Wednesday, August 27, 2008

So You're Watching the DNC: Politics for Dummies

As I've said, I know very little about politics, and they say if one person has a question there are probably a bunch of people that have that same question. So I present you with the first in what will probably a series: Now and Later's Politics for Dummies. Learning is fun when we do it together!
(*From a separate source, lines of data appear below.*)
DFT results

crystal, space group, system, method, remark, result
yttrium nickel sulfide Y5NiS4, I4/m, (001) face, DFT (r2SCAN), "on (001), with the saddle 0.35 eV below the gas", dissociative adsorption barrier of gas-phase NH3 (r2SCAN) 0.00 eV
LaMgNi2Sn2, P-3m1, (0001) surface, DFT (r2SCAN), "on (0001), with the saddle 0.28 eV below the gas", dissociative adsorption barrier of gas-phase NH3 (r2SCAN) 0.00 eV
niobium nickel silicide NbNiSi, Pnma, (210) face, DFT (r2SCAN), "on (210), with the saddle 0.14 eV below the gas", dissociative adsorption barrier of gas-phase NH3 (r2SCAN) 0.00 eV
MgCoSi2, Cmcm, (010) surface, DFT (r2SCAN), "on (010), with the saddle 0.17 eV below the gas", dissociative adsorption barrier of gas-phase NH3 (r2SCAN) 0.00 eV
MnP-type CoP, -, (010) face, DFT (r2SCAN), "on (010), nearest to P", "dissociative adsorption barrier of gas-phase NH3 (r2SCAN) 0.13 eV; energy barrier for NH3 dissociation from the molecularly adsorbed state (r²SCAN) 0.92 eV; transition-state energy E_TS for dissociative adsorption of NH3 (r²SCAN) 0.13 eV; energy of dissociatively adsorbed NH3 with adjacent fragments, using the r²SCAN functional -0.55 eV"
intermetallic HoCo2Ga3, Cmcm, (100) face, DFT (r2SCAN), "on the HoGa side of (100), with the saddle 0.38 eV below the gas", dissociative adsorption barrier of gas-phase NH3 (r2SCAN) 0.00 eV
terbium indium sulfide Tb3InS, Pnma, (103) face, DFT (r2SCAN), "on (103), with the saddle 0.48 eV below the gas", dissociative adsorption barrier of gas-phase NH3 (r2SCAN) 0.00 eV
Ti8CN3, Cmmm, (010) face, DFT (r2SCAN), "on (010), with the saddle 0.85 eV below the gas", dissociative adsorption barrier of gas-phase NH3 (r2SCAN) 0.00 eV
tantalum chromium cobalt carbide Ta6Cr3Co3C2, Imm2, (101) face, DFT (r2SCAN), "on the TaCo side of (101), with the saddle 0.69 eV below the gas", dissociative adsorption barrier of gas-phase NH3 (r2SCAN) 0.00 eV
calcium aluminum oxide Ca3AlO, Pm-3m, (100) face, DFT (r2SCAN), "on the Ca2O side of (100), with the saddle 0.05 eV below the gas", dissociative adsorption barrier of gas-phase NH3 (r2SCAN) 0.00 eV
Pb2CdO2Br2, C2/m, (010) face, DFT (r2SCAN), on (010), dissociative adsorption barrier of gas-phase NH3 (r2SCAN) 0.00 eV
CsCl-type TiCo, -, (110) face, DFT (r2SCAN), "on (110), with the saddle 0.29 eV below the gas", dissociative adsorption barrier of gas-phase NH3 (r2SCAN) 0.00 eV
titanium niobium boride TiNbB3, Cmcm, (010) face, DFT (r2SCAN), "on (010), with the saddle 0.73 eV below the gas", dissociative adsorption barrier of gas-phase NH3 (r2SCAN) 0.00 eV
hafnium niobium nitride Hf4NbN4, I4/m, (001) face, DFT (r2SCAN), "on (001), with the saddle 0.10 eV below the gas", dissociative adsorption barrier of gas-phase NH3 (r2SCAN) 0.00 eV
Dy2Mn12P7, P-6, (10-10) surface, DFT (r2SCAN), "on the Mn2P side of (10−10), with the saddle 0.35 eV below the gas", dissociative adsorption barrier of gas-phase NH3 (r2SCAN) 0.00 eV
yttrium iron germanide Y3FeGe3, C2/m, (20-1) face, DFT (r2SCAN), "on (20−1), with the saddle 0.20 eV below the gas", dissociative adsorption barrier of gas-phase NH3 (r2SCAN) 0.00 eV
Zr3Cu4Ge2, P-62m, (11-21) surface, DFT (r2SCAN), "on the Cu side of (11−21), with the saddle 0.61 eV below the gas", dissociative adsorption barrier of gas-phase NH3 (r2SCAN) 0.00 eV
intermetallic Li2Sr3Sn5, Cmcm, (010) face, DFT (r2SCAN), "on (010), N next to Sr, H to Sn and Sr", "dissociative adsorption barrier of gas-phase NH3 (r2SCAN) 0.48 eV; energy barrier for NH3 dissociation from the molecularly adsorbed state (r²SCAN) 1.10 eV; transition-state energy E_TS for dissociative adsorption of NH3 (r²SCAN) 0.476 eV; energy of dissociatively adsorbed NH3 with adjacent fragments, using the r²SCAN functional -0.34 eV"
intermetallic HfMn2, P63/mmc, (10-10) face, DFT (r2SCAN), "on the Mn side of (10−10), with the saddle 0.25 eV below the gas", dissociative adsorption barrier of gas-phase NH3 (r2SCAN) 0.00 eV
intermetallic ScIn2, Cmmm, (010) face, DFT (r2SCAN), "on (010), N next to Sc, H to In and Sc", dissociative adsorption barrier of gas-phase NH3 (r2SCAN) 0.28 eV; energy barrier for NH3 dissociation from the molecularly adsorbed state (r²SCAN) 1.39 eV; transition-state energy E_TS for dissociative adsorption of NH3 (r²SCAN) 0.278 eV
TiV2N, P4/nmm, (110) surface, DFT (r2SCAN), "on (110), with the saddle 0.43 eV below the gas", dissociative adsorption barrier of gas-phase NH3 (r2SCAN) 0.00 eV
Au2AsP2, C2/m, (010) face, DFT (r2SCAN), "on (010), with the saddle 0.15 eV below the gas", dissociative adsorption barrier of gas-phase NH3 (r2SCAN) 0.00 eV
molybdenum iron silicide Mo2Fe3Si, P63/mmc, (11-20) face, DFT (r2SCAN), "on (11−20), with the saddle 0.09 eV below the gas", dissociative adsorption barrier of gas-phase NH3 (r2SCAN) 0.00 eV
intermetallic LaMgGa, P-62m, (11-21) face, DFT (r2SCAN), "on the LaGa side of (11−21), with the saddle 0.15 eV below the gas", dissociative adsorption barrier of gas-phase NH3 (r2SCAN) 0.00 eV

Chapter 1: Let's Get Started
We're all watching the Convention now, but there's a lot that went into getting that spectacle up and running. First, the Democratic National Committee has to pick delegates and then it has to organize the events, the speakers, and the general fabulosity of the Convention. Various cities submit proposals and then the Committee selects a city based on whether or not it's built to accommodate all those people. Delegates and alternates are chosen according to rules decided on by Committee to account for things like affirmative action and inclusion. Each state has its own delegate selection plan, chosen based on population and strength of democratic voting.

Chapter 2: The Delegates
There are two types of delegates at the convention: pledged and unpledged. Within the pledged delegates there are district-level delegates, at-large delegates, and pledged leader and elected official [PLEO] delegates.
-District-level delegates: the first to be chosen in each state, these delegates are elected from different districts [usually congressional]. The delegates must support a candidate or can choose not to. Those that don't are called 'uncommitted'.
- At-large delegates: after the primary or caucus in a state, at-large delegates are elected to represent a candidate in proportion to how many votes they received. These are the last delegates that are chosen.
- PLEO delegates: these delegates are state-wide delegates who support a candidate that are chosen based on the state-wide vote. PLEO delegates are usually mayors, state elected officials, state legislature and other local, county, and state Party leaders.
Unpledged delegates are generally referred to as 'super delegates' on the news. These delegates make up about 19% of the delegates at the Convention and include former democratic governors or congress members, members of the DNC [all DNC members are super delegates], and "distinguished party leaders". All delegates are registered voters that identify as Democrats and are involved in a candidates' campaign.

Chapter 3: The Platform
The Democratic National Committee unveils its National Platform for every election at the Convention. Through a lengthy series of meetings and committees, the Platform Standing Committee drafts what it gathers Democrats like and don't like. Read this year's platform HERE, the title of which is "Renewing America's Promise". The main planks of the platform, which, if you've been watching TV lately, you have a pretty good sense of are: A Strong, Respected America; A Strong, Growing Economy; Strong, Healthy Families; and A Strong American Community [pinched directly from the DNC website]. This, of course, is only the bare bones bit and of course the Democrats have planned a multifaceted attack. The damn thing is 94 pages long, but the link is there for you the peruse so as to get into the finer points of Democratic strategy. From what I saw, though, it looks pretty good.

Chapter 4: At the Convention
And now the main event: four days of inspiration [we hope]. On the first day of the convention, delegates have to report the Rules Committee to iron out any last kinks and hear from the Credentials Committee, which addresses seating issues. Typically, Tuesday night at the Convention is about debating the issues and the tactics that should be included in the platform. Wednesdays are about the formal nomination and seconding of the candidate and the roll call of the states. Usually, the presumptive vice presidential nominee speaks on Wednesdays. Between the 50 states, the Virgin Islands, Guam and American Samoa, there are 4,419 votes up for grabs, made by 4,440 delegates. The numbers don't quite match up because some of the delegates outside of the contiguous United States have only a half vote. A candidate needs the majority of the votes to get the nomination; right now, it takes 2,210 votes to get it. Thursday, the final night of the convention, features the official nomination of the presidential and vice presidential candidates and the presidential candidate's acceptance speech. The whole thing is called to a close until the next four years.


Most of my information came from the DNC website and here. I know this is super late, but I'd started this a couple days ago and just ended up getting really busy. Enjoy, and go watch the speeches tonight!